Honey Creek (Menomonee Trib)
*Check wood alert!* Honey Creek Pkwy. to Menomonee R. (1.76+2.14 miles)
Trip Reports
Log in to add a reportJust a 'scouting' report to add some photos of this run.
As mentioned in the write-up, this urban creek is very flashy during significant rains. The attached annotated screen print shows just how flashy this can be. This was from a thunderstorm which dropped just over an inch of rain in about an hour.
This is why you ALWAYS want to scout as much of this run as possible (by getting out of your car various places alond the parkway road) before putting on! Snags such as this occur with alarming regularity between times this little run has enough water, and there are so few and such small eddies at runnable flows that it may take class IV skills to catch them.
This deadfall happened spring, 2013 and isn't going anywhere anytime soon. Experienced boaters with good skills, looking well enough downstream, should be able to catch eddies and may be able to limbo under the higher (river-left) end of things. However, debris could accumulate at any time, blocking off the viability of that maneuver! Do not put on the river without checking as many places as possible for reasonable passage.
Almost inexplicably, in this creek (and in too many other places), engineering firms are contracted to put gabions (wire baskets filled with rock) on streambanks in an attempt to control erosion. The problem is, almost everywhere I've seen them used, I've seen them fail, resulting in tangled wire in the river!
As Honey Creek runs to meet the Menomonee River, the right bank is a vertically stacked rock wall. A failed gabion lies square in the middle of the outflow right in the confluence currents. (No problem if you are right-side-up, but do not flip or roll here!)

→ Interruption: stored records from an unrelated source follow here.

Calculated properties

When Ba4Co3NiGa8 (space group Cm) is calculated with PET-OMat-S (machine-learned potential), the speed of sound (shear waves, polycrystal) is 1.913 km/s and the Debye temperature from elastic wave velocities is 225.5 K.

We ran EAM (force field) on Co2NiPd5 (space group P2/m) and found that its speed of sound (shear waves, polycrystal) is 2.315 km/s and its Debye temperature from elastic wave velocities is 324.9 K.

We ran PET-OMAD-S (machine-learned potential) on Bi2Ir2STe (space group P2_1) and found that its speed of sound (shear waves, polycrystal) is 2.360 km/s and its Debye temperature from elastic wave velocities is 281.7 K.

When CdZn2STeSe (space group I212121) is calculated with PET-OMat-S (machine-learned potential), the speed of sound (shear waves, polycrystal) is 1.968 km/s and the Debye temperature from elastic wave velocities is 229.0 K.

When Ag2Sn3SiAs6 (space group P1) is calculated with r²SCAN, the speed of sound (shear waves, polycrystal) is 2.092 km/s and the Debye temperature from elastic wave velocities is 234.6 K.

We ran PET-OMat-S (machine-learned potential) on Fe12AlGa3 (space group Imm2) and found that its speed of sound (shear waves, polycrystal) is 2.622 km/s and its Debye temperature from elastic wave velocities is 379.3 K.

When Ca3Ir2Rh6Sr (space group R3m) is calculated with PET-OMAD-S (machine-learned potential), the speed of sound (shear waves, polycrystal) is 2.375 km/s and the Debye temperature from elastic wave velocities is 305.1 K.

We ran PET-OMat-S (machine-learned potential) on Ca8CuNi3 (space group Pm) and found that its speed of sound (shear waves, polycrystal) is 2.253 km/s and its Debye temperature from elastic wave velocities is 243.3 K.

We ran GGA-PBEsol on Mg2MnNi3 (space group P6_3/mmc) and found that its speed of sound (shear waves, polycrystal) is 3.387 km/s and its Debye temperature from elastic wave velocities is 475.6 K.

We ran PET-OMat-S (machine-learned potential) on Be4SbAsN6 (space group Cm) and found that its speed of sound (shear waves, polycrystal) is 5.218 km/s and its Debye temperature from elastic wave velocities is 814.0 K.

We ran GGA-PBEsol on Pb3S5Zn2 (space group C2/m) and found that its speed of sound (shear waves, polycrystal) is 1.686 km/s and its Debye temperature from elastic wave velocities is 193.1 K.

When B4Co3Fe2Ni3 (space group Amm2) is calculated with MACE-MPA-0 (machine-learned potential), the speed of sound (shear waves, polycrystal) is 3.800 km/s and the Debye temperature from elastic wave velocities is 611.4 K.

We ran PET-OMat-S (machine-learned potential) on Ag2Au2Ti7Zr (space group I4mm) and found that its speed of sound (shear waves, polycrystal) is 2.365 km/s and its Debye temperature from elastic wave velocities is 302.0 K.

When Sr2Pt2AlGa3Si2 (space group C2) is calculated with PET-OMat-S (machine-learned potential), the speed of sound (shear waves, polycrystal) is 2.240 km/s and the Debye temperature from elastic wave velocities is 273.9 K.

When P2SeTeY2 (space group P-1) is calculated with PET-MAD-S 1.6 (machine-learned potential), the speed of sound (shear waves, polycrystal) is 2.607 km/s and the Debye temperature from elastic wave velocities is 303.5 K.

When MnRe3Si4Sr4 (space group I-42m) is calculated with PET-OMat-S (machine-learned potential) (remark: not the ground state), the speed of sound (shear waves, polycrystal) is 1.597 km/s and the Debye temperature from elastic wave velocities is 183.9 K.

We ran GGA-PBEsol on Pt5Te (space group C2/m) and found that its speed of sound (shear waves, polycrystal) is 1.415 km/s and its Debye temperature from elastic wave velocities is 189.3 K.

When LaNa2S3TeY (space group Pm) is calculated with PET-OMat-S (machine-learned potential), the speed of sound (shear waves, polycrystal) is 2.218 km/s and the Debye temperature from elastic wave velocities is 245.5 K.

When C8GdY3 (space group Immm) is calculated with MACE-MPA-0 (machine-learned potential), the speed of sound (shear waves, polycrystal) is 2.790 km/s and the Debye temperature from elastic wave velocities is 386.0 K.

When CoFe2Ni2Pd2 (space group Pm) is calculated with EAM (force field), the speed of sound (shear waves, polycrystal) is 2.331 km/s and the Debye temperature from elastic wave velocities is 337.1 K.

We ran PET-OMat-S (machine-learned potential) on MoW3Co2Ni8Cu2 (space group I4/mmm) and found that its speed of sound (shear waves, polycrystal) is 2.194 km/s and its Debye temperature from elastic wave velocities is 321.4 K.

When BiHg4In2SbSr2 (space group Cm) is calculated with PET-OMAD-S (machine-learned potential), the speed of sound (shear waves, polycrystal) is 1.272 km/s and the Debye temperature from elastic wave velocities is 140.4 K.

We ran GGA-PBEsol on AlCu2Ga2Sc (space group Cccm) and found that its speed of sound (shear waves, polycrystal) is 3.297 km/s and its Debye temperature from elastic wave velocities is 440.0 K.

When Al3Au4InTi4 (space group Imm2) is calculated with SevenNet-0 (machine-learned potential), the speed of sound (shear waves, polycrystal) is 1.726 km/s and the Debye temperature from elastic wave velocities is 226.6 K.

We ran GGA-PBEsol on V3CrPt12 (space group Im-3m) and found that its speed of sound (shear waves, polycrystal) is 2.622 km/s and its Debye temperature from elastic wave velocities is 357.9 K.

We ran r²SCAN on AsLa8S3Sb4 (space group C2/m) and found that its speed of sound (shear waves, polycrystal) is 2.506 km/s and its Debye temperature from elastic wave velocities is 263.8 K.

When GeP6Si2Zn3 (space group C2) is calculated with HSE, the speed of sound (shear waves, polycrystal) is 3.918 km/s and the Debye temperature from elastic wave velocities is 481.7 K.

When MoO4Sn (space group I4_1md) is calculated with GGA-PBEsol (remark: not the ground state), the speed of sound (shear waves, polycrystal) is 3.707 km/s and the Debye temperature from elastic wave velocities is 543.5 K.

We ran PET-OMat-S (machine-learned potential) on AlIr3RuTa3 (space group I4/mmm) and found that its speed of sound (shear waves, polycrystal) is 2.400 km/s and its Debye temperature from elastic wave velocities is 321.0 K.

When CuGaSTe (space group Cc) is calculated with GGA-PBEsol, the speed of sound (shear waves, polycrystal) is 2.377 km/s and the Debye temperature from elastic wave velocities is 281.0 K.

We ran MACE-MPA-0 (machine-learned potential) on Co3Ni4RuSi4 (space group Pm) and found that its speed of sound (shear waves, polycrystal) is 2.884 km/s and its Debye temperature from elastic wave velocities is 431.2 K.

We ran SevenNet-0 (machine-learned potential) on AgCu3LiZn4 (space group Imm2) and found that its speed of sound (shear waves, polycrystal) is 1.313 km/s and its Debye temperature from elastic wave velocities is 184.6 K.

First-principles data

Compound, Space group, Case, Functional, Result
TaMo3Ge4Si4, Pm, "C(i)^0 defect, 24-atom cell", r2SCAN meta-GGA, density of states within about 0.4 eV of the Fermi energy 0.156 states/eV per atom
V4PdS8, I-4m2, "Va(S)^0 defect (4-fold site), 26-atom cell", PBEsol+DMFT, maximum long-time d-shell magnetic moment in the paramagnetic phase 1.084 μB; largest instantaneous d-electron local moment 2.046 μB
DFT results

At the DFT-r2SCAN level, MoIrCo5Al [Amm2] shows an energy of formation of 0.01 eV per atom.
According to HSE06+D3(BJ), As4S3 [R-3m] (remark: doubtful: it includes the strain energy of another functional's geometry) has an energy of formation of -0.07 eV per atom.
According to DFT-r2SCAN, Ag2BiSbS2Cl4 [Amm2] (remark: doubtful: it includes the strain energy of another functional's geometry) has an energy of formation of -0.70 eV per atom.
According to r²SCAN+rVV10, BaIn2O4 [R-3m] has an energy of formation of -2.10 eV per atom.
According to DFT-HSE06, MgZr3Ir2NiIn2 [Amm2] has an energy of formation of -0.69 eV per atom.
At the MS2 level, NiAs-type TiTe [P63/mmc] (remark: doubtful: it includes the strain energy of another functional's geometry) shows an energy of formation of -0.68 eV per atom.
At the DFT (LDA) level, AlNi7 [Fm-3m] (remark: doubtful: it includes the strain energy of another functional's geometry) shows an energy of formation of -0.20 eV per atom.
At the DFT-PBEsol level, In2AlGa3Cd2 [C2/m] shows an energy of formation of 0.07 eV per atom.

Water quality: Terrible! Honey Creek has the highest median concentrations of E Coli of tested stream sites in Milwaukee County -- 1,900 colonies per 100 mL -- 200 col/100 mL is maximum acceptable for human contact (swimming).
Scenery: Mostly city cement, man-altered stream-bed, and 'tagging'.
'Whitewater' (in the first half of this reach) is created by 'hydraulic jumps' (cement ledges) which exist (as I understand it) to aerate the water and somehow/somewhat blow-off some of the downstream momentum.
As mentioned in the full write-up, at times of heavy rains, while there are no known outflow points on THIS section of river, the Menomonee is VERY LIKELY to suffer from Combined Sewer Overflow (CSO) at times that this sections is runnable. It is recommended that you check the MMSD website *********** http://www.mmsd.com/v2/news/overflow\_advisory.cfm *********** for conditions before running this reach
when there have been heavy rains, then decide for yourself if you wish to risk boating in the (diluted) sewage affecting this river. Areas affected should generally be clear (of the bulk of that specific contamination) a couple days after the CSO ends. However, that will be to late to matter, as both these reaches (Honey and MenTosa) will generally have dropped to non-boatable levels by then.